Bill bill at franklin.com
Sat Sep 8 17:49:40 AEST 1990


Hi,

I have a question, or rather several. I just recently wrote myself
a RAM disk driver for my system for use with /tmp. (Why do I want
a RAM disk? After much tuning, I find that my system, a SysV3.0,
spends most of its time under load doing disk related stuff. I
have cycles and memory to spare, however.) There are (at least)
two defects with this.

The first is that /tmp is not the only directory that I'd like to
put into the RAM disk; I'd also like to put in /usr/tmp and maybe
/usr/spool/locks and I'm sure I could find a few others that
could be usefully made to go there. Well, the only solution I
could think of (remember, this is SysV, no symbolic links), is to
create several device files, each pointing to the same RAM disk
and to mount each separately. (No, I don't want several RAM
disks!)

If I do this, there are obviously some utilities that will get a
bit confused, e.g., find would scan the directories more than
once, but is there anything that will outright break? I can't
think of anything, but I'm only a guru-in-training. :-)

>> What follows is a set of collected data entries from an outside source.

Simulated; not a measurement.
{"property": "XPS core-level shifts at a defect", "host": "bulk 2H-WS₂", "formula": "WS2", "space_group": "P6_3/mmc", "defect": "Se on a site of S", "symbol": "Se_S(0)", "charge": 0, "series": ["Core-level shifts of the host's atoms around a guest on a site of S in bulk 2H-WS₂"], "method": "Every value is calculated by DFT, and not measured, in the plane-wave PAW program VASP 6.6.1. The cell has 120 sites, on the measured lattice (Schutte et al., Journal of Solid State Chemistry, 1987, doi:10.1016/0022-4596(87)90057-0), with one mean-value k-point, a cutoff of 320 eV and the PAW files S_GW, Se_GW and W_sv. The start is the lowest state of this charge in an earlier search of many sites, shapes and spins, in r²SCAN and HSE06. Its relaxation is in the meta-GGA r²SCAN, as a closed shell. That state's bonds, charges and core levels are used to choose at most three atoms, within 5.5 Å of the defect. On that structure, r²SCAN, the screened hybrid HSE06 and the GGA PBEsol give each one's binding energy as the difference of two total energies (ΔSCF), without and with a whole core hole. Its electron leaves the cell, the valence electrons relax, and the atoms and the other core electrons are held. The hole has no spin, and there is no spin–orbit coupling. Such an energy holds a constant of the PAW file, so only its shift is given, from a reference in the same supercell. Our own code aligns each cell with the perfect one by its far atoms' core levels, and takes out the potential of a charged defect's images, as Kumagai and Oba's point charges (Phys. Rev. B 89, 195205) in the crystal's calculated static permittivity. Bader charges are from critic2. The warm-ups start from neutral atoms' density, which in a charged cell draws a harmless warning from VASP's mixer (BRMIX).", "definitions": "A positive shift is to a higher binding energy. It's that between two peaks of one sample, with one Fermi level, in the limit of few defects. A defect that moves the Fermi level also moves all the peaks together, which isn't counted. A charged defect's own potential is counted, with no screening by free carriers or by a nearby defect of the other sign. The initial-state part is from the Kohn–Sham core level in the ground state, and the screening part is the rest, which is negative where the electrons screen the hole better than at the reference. The final state is the one that an SCF with a closed shell reached, and there are no satellites, widths or intensities. Few atoms lie beside a dilute defect, so a shift doesn't show that its peak could be seen. A small v is a vacancy.", "lab_check": "This method missed its lab check, whose mark was a mean miss of 25%. On 36 shifts of a host's atom with one or two known bonds changed, r²SCAN's mean miss was 0.63 eV, or 56% of the measured shifts' mean size (59% in HSE06 and 52% in PBEsol). Of the 34 that were measured at 0.3 eV or more, it gave 33 the right sign and 1 almost no shift, but it gave the smaller shift of Si–H in silicon the wrong sign. All are lines of O, C, Si, Ge or As, so no metal's line was checked, and none was measured at a lone defect in a bulk crystal. They are of the same bond at a surface, at an interface or in a film, where its strain, screening and charge differ. Our shift was too large in 13 of the 14 where our defect was charged (mostly O–H), and too small in 15 of the 22 where it was neutral. On 6 shifts between two forms of a guest, mostly in heavily doped or implanted samples, r²SCAN's mean miss was 2.55 eV (89%), with every sign right. Most of that miss is from two shifts in SiO₂ between forms of opposite charge, which it made about 2.5 times too large.", "known_error": "In our tests in r²SCAN, a cell about twice as large moved 35 shifts at 16 charged defects by a mean 0.02 eV (1.5% of their mean size) and at most 0.08, and 12 shifts at 6 neutral ones by a mean 0.04 eV (6%) and at most 0.15, at a deep defect in silicon. A cutoff of 600 eV with harder PAW files for the light elements moved 20 shifts by a mean 0.01 eV (0.7%). Like atoms' core levels in the perfect cells differ by up to 0.04 eV, and mostly by under 0.01, so a shift of under 0.1 eV means little. Searching 61 defects again, with three times the random moves, found a lower state at 7 of their 183 stable charges (4%).", "notes": ["Se's own line isn't given, as this defect is the reference for Se's other forms in this crystal.", "In our tests on a few gas molecules, the frozen core of this PAW file for S made S 2p shifts about 6% larger than all-electron ΔSCF's in PySCF."], "lines": [{"line": "W 4f", "atom": "W3", "which": "the W whose bonds the defect changes most, or one of several such, which is on or near a site of its own, 2.5 Å from the nearest part of the defect", "neighbours_in_r²SCAN": "5 S at 2.40 Å and 1 Se at 2.52 Å", "Bader_charge_in_r²SCAN_e": 1.3, "against": "the line of W in the perfect crystal", "shift_eV": {"r²SCAN": -0.07, "HSE06": -0.07, "PBEsol": -0.06}, "agreement_between_methods": "The three methods agree that it's within 0.1 eV of zero. They span 0.01 eV.", "parts_in_r²SCAN_eV": {"initial_state": -0.06, "screening": -0.01}, "alignment_and_images_included_in_r²SCAN_eV": 0.0, "reference_sites_in_r²SCAN": [{"neighbours": "6 S at 2.40 Å", "Bader_charge_e": 1.36}]}, {"line": "S 2p", "atom": "S12", "which": "of the S at and around the defect, the one with the largest initial-state shift, which is on or near a site of its own, 3.4 Å from the nearest part of the defect", "neighbours_in_r²SCAN": "3 W at 2.40 Å", "Bader_charge_in_r²SCAN_e": -0.69, "against": "the line of S in the perfect crystal", "shift_eV": {"r²SCAN": 0.02, "HSE06": 0.03, "PBEsol": 0.03}, "agreement_between_methods": "The three methods agree that it's within 0.1 eV of zero. They span 0.01 eV.", "parts_in_r²SCAN_eV": {"initial_state": 0.02, "screening": 0.0}, "alignment_and_images_included_in_r²SCAN_eV": 0.0, "reference_sites_in_r²SCAN": [{"neighbours": "3 W at 2.40 Å", "Bader_charge_e": -0.68}]}], "structure_in_r²SCAN": {"shape": "One Se lies on a 3-fold site of S, with 3 W at 2.52 Å and 6 S at 3.17 Å.", "largest_force_eV_per_Å": 0.01, "triplet_above_the_closed_shell_at_this_structure_and_k_point_eV": 1.39, "nearest_and_most_shifted_atoms": {"columns": "atom, x, y and z (Å from the defect's middle), Bader charge (e), and initial-state shift (eV; S 2p and W 4f) from its own site in the perfect crystal, or for one of the defect's own atoms from its reference", "rows": ["Se1 0.000 0.000 0.000 -0.46 –", "W2 0.000 1.839 -1.720 +1.30 -0.06", "W3 1.592 -0.920 -1.720 +1.30 -0.06", "W4 -1.593 -0.920 -1.720 +1.30 -0.05", "S5 -1.584 2.744 -0.161 -0.68 +0.00", "S6 1.584 -2.744 -0.161 -0.68 +0.00", "S7 3.169 0.000 -0.161 -0.68 +0.00", "S8 1.585 2.745 -0.161 -0.68 +0.00", "S9 -3.169 0.000 -0.161 -0.68 +0.00", "S10 -1.585 -2.745 -0.161 -0.68 +0.00", "S11 -0.001 -0.001 -3.260 -0.69 -0.02", "S12 1.574 -0.912 2.879 -0.69 +0.02", "S13 -0.006 1.824 2.879 -0.69 +0.02", "S14 -1.586 -0.912 2.878 -0.69 +0.02", "W15 3.155 1.821 -1.728 +1.35 -0.02", "W16 -3.155 1.821 -1.727 +1.35 -0.01", "S17 1.577 2.731 -3.295 -0.68 -0.02", "S18 3.153 0.000 -3.295 -0.68 -0.02"]}, "primitive_cell_Å": ["3.1530 0.0000 0.0000", "-1.5765 2.7306 0.0000", "0.0000 0.0000 12.3230"], "supercell_matrix": [[0, -4, 0], [1, 0, 1], [-5, -3, 0]], "nearest_image_Å": 12.6}, "run_times": ["r²SCAN relaxation in VASP, with core levels and a triplet's single point (120 atoms): 406 s on 16 vCPUs (Intel Xeon).", "r²SCAN relaxation of the perfect cell in VASP, with core levels (120 atoms): 368 s on 16 vCPUs (AMD EPYC).", "r²SCAN single point in VASP, and its Bader charges in critic2, 2 runs (120 atoms): 127 to 146 s each on 16 vCPUs (AMD EPYC).", "r²SCAN single points without a core hole and with each, in VASP, from a semilocal warm-up, 3 runs (120 atoms): 343 to 639 s each on 16 vCPUs (AMD EPYC, Intel Xeon).", "r²SCAN single point without a core hole, in VASP, from a semilocal warm-up (120 atoms): 198 s on 16 vCPUs (AMD EPYC).", "HSE06 single point without a core hole, in VASP, from a semilocal warm-up, 2 runs (120 atoms): 841 to 1,051 s each on 16 vCPUs (AMD EPYC, Intel Xeon).", "HSE06 single point with a core hole, in VASP, from a semilocal warm-up, 4 runs (120 atoms): 912 to 1,560 s each on 16 vCPUs (AMD EPYC, Intel Xeon).", "PBEsol single points without a core hole and with each, in VASP, from a semilocal warm-up, 3 runs (120 atoms): 160 to 398 s each on 16 vCPUs (AMD EPYC, Intel Xeon).", "PBEsol single point without a core hole, in VASP, from a semilocal warm-up (120 atoms): 90 s on 16 vCPUs (Intel Xeon)."]}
-6.366, 15.421], [-4.158, -1.279, 15.435], [-4.173, -11.253, 15.436], [-9.103, -10.018, 17.574], [-4.928, -7.521, 17.573], [-9.099, -5.003, 17.57], [-4.94, -2.513, 17.589], [-0.759, -0.021, 17.568], [-6.248, -10.021, 17.56], [-10.429, -7.519, 17.561], [-6.25, -5.012, 17.561], [-2.081, -2.511, 17.561], [-6.253, -0.005, 17.556], [-3.39, -10.016, 17.587], [-7.582, -7.527, 17.57], [-3.399, -5.011, 17.574], [-7.576, -2.512, 17.574], [-3.394, 0.01, 17.568], [-8.336, -11.273, 19.739], [-4.167, -8.774, 19.738], [-8.339, -6.266, 19.729], [-4.163, -3.759, 19.74], [-8.341, -1.257, 19.742], [-5.588, -11.346, 19.737], [-9.766, -8.84, 19.734], [-5.591, -6.34, 19.73], [-1.413, -3.83, 19.74], [-5.59, -1.319, 19.738], [-6.917, -8.702, 19.737], [-2.738, -6.191, 19.732], [-6.913, -3.69, 19.736], [-2.742, -1.185, 19.738], [-11.088, -11.214, 19.734], [-5.594, -8.695, 21.92], [-9.765, -6.178, 21.917], [-5.595, -3.688, 21.924], [-1.413, -1.18, 21.932], [-9.768, -11.198, 21.924], [-6.914, -11.365, 21.926], [-11.087, -8.853, 21.924], [-6.91, -6.343, 21.917], [-2.738, -3.83, 21.925], [-6.909, -1.333, 21.927], [-4.166, -11.277, 21.924], [-8.341, -8.77, 21.927], [-4.165, -6.267, 21.92], [-8.339, -3.756, 21.929], [-4.161, -1.263, 21.928], [-9.091, -10.044, 24.086], [-4.918, -7.531, 24.077], [-9.096, -5.012, 24.104], [-4.929, -2.52, 24.086], [-0.749, 0.008, 24.106], [-6.25, -10.03, 24.085], [-10.425, -7.511, 24.077], [-6.244, -5.018, 24.093], [-2.085, -2.509, 24.104], [-6.256, -0.0, 24.098], [-3.411, -10.026, 24.09], [-7.585, -7.503, 24.084], [-3.398, -5.018, 24.084], [-7.576, -2.495, 24.097], [-3.412, -0.012, 24.11]]}}], "notes_on_the_results": {"notes": ["in cell 1 the two interfaces together are rich in the semiconductor's anions, as the search could choose among a face's endings and add atoms; a real contact with fewer to draw on could have another barrier", "the search could add or remove 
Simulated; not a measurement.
{"formula": "RhNpRuO6", "space_group": "P-31c", "property": "refractive index and optical absorption", "method": {"name": "r²SCAN by independent particles, moved to HSE06's gap, without excitons, local fields, phonons or spin–orbit coupling", "program": "dft", "known_error": "We have no test on magnets, and in our tests on 54 other crystals with direct gaps over 1.2 eV, it missed the refractive index measured below the gap by 3% on average."}, "notes": ["Spin–orbit coupling, which is left out, splits a partly filled f shell, and may change the gap and this spectrum markedly.", "The onsets share the error of HSE06's gap. We have no test on such magnets, and in our tests on four magnetic dioxides of actinides HSE06 missed the measured gap by 0.3 eV on average.", "The remaining notes are on the crystal's structure and ground state.", "A partly filled 5f shell has several states in r²SCAN, and a calculation can end in one that is up to 0.1 eV per atom above the lowest, with another gap and another ranking of the magnetic orders.", "The ground state's moments on neptunium are the spins alone, without the orbital moments that spin–orbit coupling brings. The real moments on neptunium, and their order, may be quite different, or they may vanish.", "r²SCAN puts the filled 5f levels of neptunium too high and the empty ones too low, so the real gap may be much wider than r²SCAN's, as it was by 1.5 to 2 eV in our tests of three dioxides.", "The magnetic orders were compared without spin–orbit coupling, which is strong on Ru, and can change which is lowest.", "r²SCAN can choose the wrong magnetic order, or give one to a crystal that really has none."], "caution": "Some of these results are doubtful; see the notes after them.", "values": {"refractive_index_at_long_wavelengths": 3.27, "electronic_permittivity": 10.7, "refractive_index_at_589_nm": 4.21, "refractive_index_at_589_nm_by_polarisation": {"across c": 4.29, "along c": 4.05}, "birefringence_at_long_wavelengths": 0.186, "birefringence_at_589_nm": 0.308, "abbe_number": null, "onset_of_direct_absorption_at_1_per_μm_eV": 1.69, "onset_above_band_gap_eV": 0.19, "onset_of_direct_absorption_at_10_per_μm_eV": 2.21, "direct_absorption_at_589_nm_per_μm": 2.4, "efficiency_of_an_ideal_solar_cell_0.5_μm_thick_by_direct_absorption_percent": 25.4}, "structure": {"cell": {"a": 5.131, "c": 9.005}, "sites": [["Rh", "2c", "1/3", "2/3", 0.25], ["Np", "2d", "2/3", "1/3", 0.25], ["Ru", "2b", 0, 0, 0], ["O", "12i", 0.0081, 0.3309, 0.1242]], "relaxed_in": "r²SCAN", "starting_structure": "a calculated one from the Alexandria database"}, "ground_state": {"method": "r²SCAN", "program": "dft", "energy_above_hull_meV_per_atom": 80, "magnetic_order": "antiferromagnetic"}, "notes_on_the_results": {"notes": ["Every transition is moved up by 1.14 eV, which makes the least direct gap 1.53 eV, as in HSE06. The band gap in HSE06 is 1.50 eV, and without phonons nothing is absorbed between the two.", "The transition across r²SCAN's least direct gap is forbidden or nearly so: its Kane energy 2|p|²/m is under 0.01 eV. No transition at that point up to 3.0 eV higher has a mean Kane energy of 1 eV.", "The polarisations' onsets lie close together: their spread, from where one reaches 1 per μm to where all do, is 0.05 eV.", "Up to 9 eV, the mean ε₂, smoothed by 0.1 eV, has peaks of 18 at 3.0 eV and 6.5 at 6.9 eV.", "Light of 589 nm lies above the direct gap, so the index there is the real part of a complex one, which we haven't tested and which can change fast with the wavelength. The mean index rises by 0.0509 from 656 to 486 nm, for an Abbe number of 63.5, which doesn't count, since the crystal absorbs at or near those wavelengths.", "Sunlight (AM1.5G) offers 29.0 mA/cm² above the band gap of 1.50 eV, of which a film 500 nm thick on a mirror, with no reflection at its front, absorbs 23.1. With only the radiative loss of a perfect absorber with that gap, a film's efficiency would be 25.4%. That is as uncertain as the absorption near the edge.", "The shift exceeds the gap that it corrects, so the strength of the absorption near the edge is uncertain. Where that absorption is strong, the index is uncertain too, even at long wavelengths. In a magnet one shift for all transitions is crude, and those within an ion's own shell, which colour many such crystals, are missing. With Np, spin–orbit coupling could lower the edge by anything from almost nothing to about 1.2 eV, and no value from this spectrum is corrected for that. If p, d or f levels of Np form a band edge, spin–orbit coupling mixes them, which can brighten a weak or forbidden transition, though not one that parity forbids. r²SCAN misplaces the f levels of Np, so the transitions from or to them are unreliable.", "The order of its spins splits polarisations that the given structure makes alike, so the spread of the onsets is unsure, and the birefringence may owe something to that order.", "HSE06 can hold up moments and open a false gap in a compound of a 4d or 5d metal that is really a metal, as many ruthenates and molybdates are.", "The remaining notes are on the crystal's structure and ground state.", "The ground state's band edges weren't searched for again with spin–orbit coupling, so its gap with that may be too wide."]}, "run_times": {"this_property": ["HSE06 single point with band energies, 2 runs (36 atoms, 16 k-points, bands at 5 k-points, spin-polarised): 16 to 39 min each on 16 vCPUs (Intel Xeon).", "PBEsol+U single point, with its SCF unconverged (36 atoms, 12 k-points, spin-polarised): 2.6 min on 4 vCPUs (Intel Xeon).", "PBEsol+U single point, 2 runs (36 atoms, 12 k-points, spin-polarised): 28 to 67 s each on 4 vCPUs (Intel Xeon).", "PBEsol+U search for the lowest filling of the orbitals (36 atoms, 12 k-points, spin-polarised, light settings): 13 min on 4 vCPUs (Intel Xeon).", "r²SCAN single point with independent-particle optics, 2 runs (36 atoms, 128 k-points, spin-polarised): 1.9 min (1 k-point for the optics, 129 empty bands) and 2.0 h (183 empty bands, k·p interpolation between the k-points) on 16 vCPUs (Intel Xeon).", "Together these used 48 vCPU-hours."]}}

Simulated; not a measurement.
{"material": "amorphous Hf₆₁Al₂₂Sc₉Y₈ oxynitride with 9% N", "family": "amorphous high-κ oxides", "design": {"base": "Hf", "second": "Y", "second_percent": 8, "third": "Al", "third_percent": 22, "fourth": "Sc", "fourth_percent": 9, "nitrogen": 9}, "nominal_atomic_percent": {"Al": 8.07, "Hf": 22.37, "N": 5.7, "O": 57.63, "Sc": 3.3, "Y": 2.93}, "method": "One cell of this glass, which learned potentials quenched from the melt and DFT then relaxed. One cell's values scatter about the glass's. Springs kept the hot anions from pairing. So fast a quench leaves more disorder than a real glass has, and the composition may really crystallise or unmix. VASP then calculated the cells in r²SCAN+rVV10 at one k-point, without spin. A cell counts as relaxed if no force is over 0.15 eV/Å. A learned potential proposes how the ions follow a strain or a field, and directions in which it slides are pinned. That can leave one cell's modulus a fifth too high. The moduli are Voigt's averages, an upper bound. Neighbours are counted within 1.32 times the cation's usual distance to its three nearest anions, and their means are over the cations. The mean bond length averages each kind of bond's median. The formation energy is from the elements' crystals and molecules, whose runs had their own cutoff and k-meshes, with no correction. The electrons' responses are plain r²SCAN's. The spectrum is of independent electrons on a finer mesh, with the empty bands raised by HSE06's shift. Tauc's line is fitted where α is 30,000 to 200,000 per cm, and no gap is given where it ends well below the cells' lowest transitions. The index is at 633 nm, from ε∞ in a finite field, with that spectrum's dispersion.", "check_against_measurements": {"summary": "Against measurements on dense films and bulk glasses of oxides and oxynitrides, this method's mean error, and its root-mean-square error in a change, were: density 1% low and 5% (45 cases); Young's modulus 18% low and 21% (29 cases); index 1% high and 3% (34 cases); dielectric constant κ 3% low and 37% (76 cases); Tauc gap 13% low and 23% (31 cases, and 1 with no value). Over amorphous materials of all sorts, they were 1% high and 2% for 50 bond lengths, and 1% high and 13% for 53 coordination numbers. No formation energy or thermal conductivity was compared.", "properties": {"density": {"bar": "met", "least_change_taken_as_resolved": "12%"}, "Young's modulus": {"bar": "missed, with an error in a change of 21% (23% among films), against a bar of 11% and 64% for predicting no change", "least_change_taken_as_resolved": "26%"}, "refractive index": {"bar": "missed, with an error in a change of 4.1% among films, against a bar of 3.5% and 19% for predicting no change", "least_change_taken_as_resolved": "7%"}, "dielectric constant κ": {"bar": "missed, with an error in a change of 37% (45% among films), against a bar of 15% and 90% for predicting no change", "least_change_taken_as_resolved": "57%"}, "Tauc gap": {"bar": "missed, with an error in a change of 23%, against a bar of 9% and 39% for predicting no change", "least_change_taken_as_resolved": "26%"}, "mean bond length": {"bar": "missed, with an error in a change of 2.7% among films, against a bar of 2% and 22% for predicting no change", "least_change_taken_as_resolved": "4%"}, "mean coordination number": {"bar": "missed, with an error in a change of 13% (15% among films), against a bar of 10% and 69% for predicting no change", "least_change_taken_as_resolved": "17%"}}}, "atoms_in_the_cell": {"Al": 8, "Hf": 22, "N": 5, "O": 59, "Sc": 4, "Y": 3}, "density_g_per_cm3": 7.502, "youngs_modulus_gpa": 142.177, "mean_coordination": 5.811, "mean_bond_length_angstrom": 2.088, "formation_energy_ev_per_atom": -3.456, "bulk_modulus_gpa": 124.95, "shear_modulus_gpa": 54.252, "failures": [], "structure_from_the_learned_potential": {"cubic_cell_side_angstrom": 10.783, "positions_angstrom": {"Al": [[3.612, 5.257, 9.749], [9.552, 6.528, 9.753], [4.253, 5.853, 3.188], [0.885, 4.542, 0.799], [8.356, 9.019, 10.491], [2.117, 6.841, 1.253], [5.91, 3.297, 9.473], [4.145, 0.679, 1.625]], "Hf": [[2.686, 9.591, 9.98], [8.262, 9.029, 5.948], [7.135, 1.425, 0.779], [7.4, 9.22, 2.917], [0.454, 3.865, 3.701], [5.714, 10.294, 9.274], [10.386, 10.078, 8.033], [5.066, 7.504, 5.617], [9.358, 3.866, 6.017], [7.696, 5.703, 4.046], [1.52, 9.085, 6.028], [1.604, 1.938, 6.172], [3.878, 2.35, 4.004], [7.689, 1.928, 4.041], [8.545, 4.177, 0.939], [2.797, 2.019, 9.797], [2.747, 9.09, 2.913], [6.467, 6.437, 8.417], [4.909, 10.658, 5.513], [2.733, 5.25, 6.259], [10.625, 1.565, 0.217], [6.433, 6.766, 0.775]], "N": [[9.759, 2.527, 4.426], [0.929, 4.139, 5.926], [0.571, 0.225, 6.424], [7.921, 5.821, 1.985], [4.184, 3.546, 9.854]], "O": [[5.635, 10.3, 7.248], [1.192, 9.512, 4.119], [9.744, 5.245, 4.134], [9.745, 3.216, 7.861], [8.456, 10.391, 7.443], [2.531, 5.269, 0.414], [3.866, 0.131, 3.362], [6.533, 4.389, 8.279], [3.482, 6.315, 4.77], [8.078, 2.704, 2.203], [3.612, 4.149, 3.102], [1.998, 2.552, 7.993], [6.553, 3.487, 0.342], [6.919, 3.842, 4.183], [5.406, 0.411, 0.408], [6.905, 8.214, 9.802], [5.802, 6.452, 4.115], [6.013, 8.353, 1.856], [9.713, 8.332, 9.534], [5.189, 2.105, 2.362], [1.427, 0.474, 10.258], [3.867, 3.625, 5.707], [7.75, 10.638, 10.34], [8.584, 10.508, 4.541], [6.855, 7.731, 6.828], [3.045, 2.014, 1.081], [0.98, 3.295, 10.252], [2.476, 5.386, 8.371], [5.727, 1.641, 4.942], [10.568, 5.919, 8.49], [3.437, 7.27, 2.389], [3.571, 8.974, 5.327], [7.892, 5.253, 6.126], [10.57, 3.383, 1.675], [8.78, 2.452, 10.489], [7.862, 2.409, 6.307], [4.847, 6.069, 7.028], [1.517, 9.176, 8.22], [1.806, 7.146, 6.547], [3.137, 9.951, 1.168], [1.73, 2.185, 4.006], [3.8, 0.454, 9.163], [5.154, 5.532, 1.653], [6.468, 1.696, 9.009], [6.215, 9.189, 4.728], [8.683, 8.558, 1.391], [10.016, 0.82, 9.164], [1.108, 8.135, 1.989], [10.277, 0.487, 1.759], [4.389, 8.839, 9.387], [2.061, 7.627, 10.358], [10.176, 8.588, 6.441], [8.469, 7.796, 4.097], [3.314, 1.048, 5.785], [7.918, 5.898, 9.957], [1.076, 5.494, 2.387], [10.255, 5.665, 0.374], [7.247, 0.384, 2.535], [5.098, 6.238, 9.877]], "Sc": [[0.66, 4.05, 8.346], [1.352, 7.134, 8.504], [8.38, 1.668, 8.289], [4.493, 3.638, 1.247]], "Y": [[10.056, 7.026, 2.458], [10.592, 0.457, 3.859], [6.06, 3.739, 6.233]]}}, "structure_relaxed_by_dft": {"cubic_cell_side_angstrom": 10.744, "positions_angstrom": {"Al": [[3.593, 5.269, 9.68], [9.548, 6.498, 9.706], [4.278, 5.88, 3.107], [0.9, 4.509, 0.808], [8.361, 8.997, 10.411], [2.092, 6.837, 1.215], [5.883, 3.232, 9.407], [4.152, 0.692, 1.636]], "Hf": [[2.668, 9.568, 10.011], [8.168, 9.013, 5.958], [7.105, 1.425, 0.824], [7.405, 9.185, 2.892], [0.43, 3.849, 3.7], [5.692, 10.269, 9.217], [10.311, 10.027, 7.921], [5.06, 7.43, 5.572], [9.303, 3.854, 6.027], [7.675, 5.688, 4.031], [1.885, 9.412, 6.089], [1.703, 1.951, 6.188], [3.856, 2.405, 3.869], [7.631, 1.949, 4.019], [8.52, 4.186, 0.889], [2.783, 2.005, 9.813], [2.732, 9.047, 2.948], [6.514, 6.324, 8.333], [4.931, 10.584, 5.408], [2.719, 5.266, 6.238], [10.556, 1.531, 0.261], [6.445, 6.804, 0.713]], "N": [[9.681, 2.559, 4.378], [0.912, 4.134, 5.95], [0.478, 0.34, 6.372], [7.905, 5.806, 1.971], [4.159, 3.544, 9.786]], "O": [[5.54, 10.093, 7.175], [1.219, 9.499, 4.209], [9.725, 5.247, 4.154], [9.708, 3.188, 7.868], [8.341, 10.411, 7.43], [2.525, 5.264, 0.394], [3.847, 0.232, 3.393], [6.583, 4.291, 8.244], [3.5, 6.202, 4.709], [8.026, 2.731, 2.196], [3.657, 4.18, 3.043], [1.998, 2.534, 8.02], [6.527, 3.463, 0.299], [6.822, 3.853, 4.184], [5.35, 0.514, 0.36], [6.954, 8.133, 9.691], [5.8, 6.474, 4.029], [5.989, 8.366, 1.821], [9.73, 8.288, 9.503], [5.256, 2.13, 2.34], [1.44, 0.494, 10.372], [3.677, 3.41, 5.731], [7.654, 10.579, 10.326], [8.518, 10.499, 4.539], [6.797, 7.657, 6.775], [3.065, 2.073, 1.165], [0.972, 3.262, 10.236], [2.436, 5.407, 8.324], [5.592, 1.678, 4.975], [10.516, 5.906, 8.399], [3.416, 7.252, 2.343], [3.669, 8.872, 5.007], [7.825, 5.241, 6.127], [10.537, 3.357, 1.682], [8.721, 2.418, 10.447], [7.817, 2.404, 6.255], [4.874, 5.882, 6.921], [1.519, 9.27, 8.211], [2.072, 7.327, 6.548], [3.158, 9.951, 1.224], [1.749, 2.165, 4.041], [3.747, 0.434, 9.101], [5.159, 5.56, 1.57], [6.396, 1.646, 8.865], [6.227, 9.126, 4.689], [8.636, 8.484, 1.347], [9.955, 0.712, 9.211], [1.106, 8.138, 1.993], [10.112, 0.479, 1.812], [4.412, 8.82, 9.556], [2.001, 7.608, 10.283], [10.002, 8.52, 6.534], [8.455, 7.771, 4.077], [3.088, 0.436, 6.05], [7.928, 5.816, 9.925], [1.078, 5.474, 2.382], [10.251, 5.622, 0.35], [7.139, 0.384, 2.572], [5.106, 6.211, 9.746]], "Sc": [[0.658, 4.048, 8.338], [1.295, 7.203, 8.384], [8.357, 1.652, 8.289], [4.55, 3.663, 1.188]], "Y": [[10.033, 7.007, 2.483], [10.535, 0.449, 3.938], [5.97, 3.691, 6.23]]}}, "run_times": ["melt and quench on the learned potential PET-MAD-S 1.6 (with VASP's single points, to correct its pressure), 6 runs (98 to 101 atoms): 4,717 to 7,023 s each on 4 vCPUs (AMD EPYC, Intel Xeon).", "r²SCAN+rVV10 relaxation in VASP, 6 runs (98 to 101 atoms): 639 to 2,450 s each on 16 vCPUs (AMD EPYC).", "r²SCAN response to a field in VASP, 4 runs (98 to 101 atoms): 1,404 to 2,978 s each on 16 vCPUs (AMD EPYC, Intel Xeon).", "r²SCAN+rVV10 force constants in VASP, 4 runs (98 to 101 atoms): 682 to 1,915 s each on 16 vCPUs (AMD EPYC).", "r²SCAN+rVV10 elastic constants in VASP, 6 runs (98 to 101 atoms): 855 to 3,315 s each on 16 vCPUs (AMD EPYC).", "HSE06 levels in VASP, 4 runs (98 to 101 atoms): 245 to 401 s each on 16 vCPUs (AMD EPYC, Intel Xeon).", "r²SCAN optical spectrum in VASP, 4 runs (98 to 101 atoms): 664 to 1,474 s each on 16 vCPUs (AMD EPYC)."]}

The second is that a fixed RAM disk is really brainless. There's
all that memory off on its own, not usable for anything else. I'd
really like to be able to integrate the RAM disk with the block
buffering system, so that the RAM disk would have its allocated
blocks come out of the pool.

Does anyone know of any reason why that could not be made to work?
Or even if someone has done something like that?

For my final question: The whole purpose of the RAM disk is to
better utilize my system. I have scads of memory, a reasonably
fast CPU, slow disks :-(, and SysV3.0 :-(. I'm not rich enough to
change either of those negatives by applying money, so I have to
get around them another way. Does anyone have any other
suggestions on eliminating the disk bottleneck?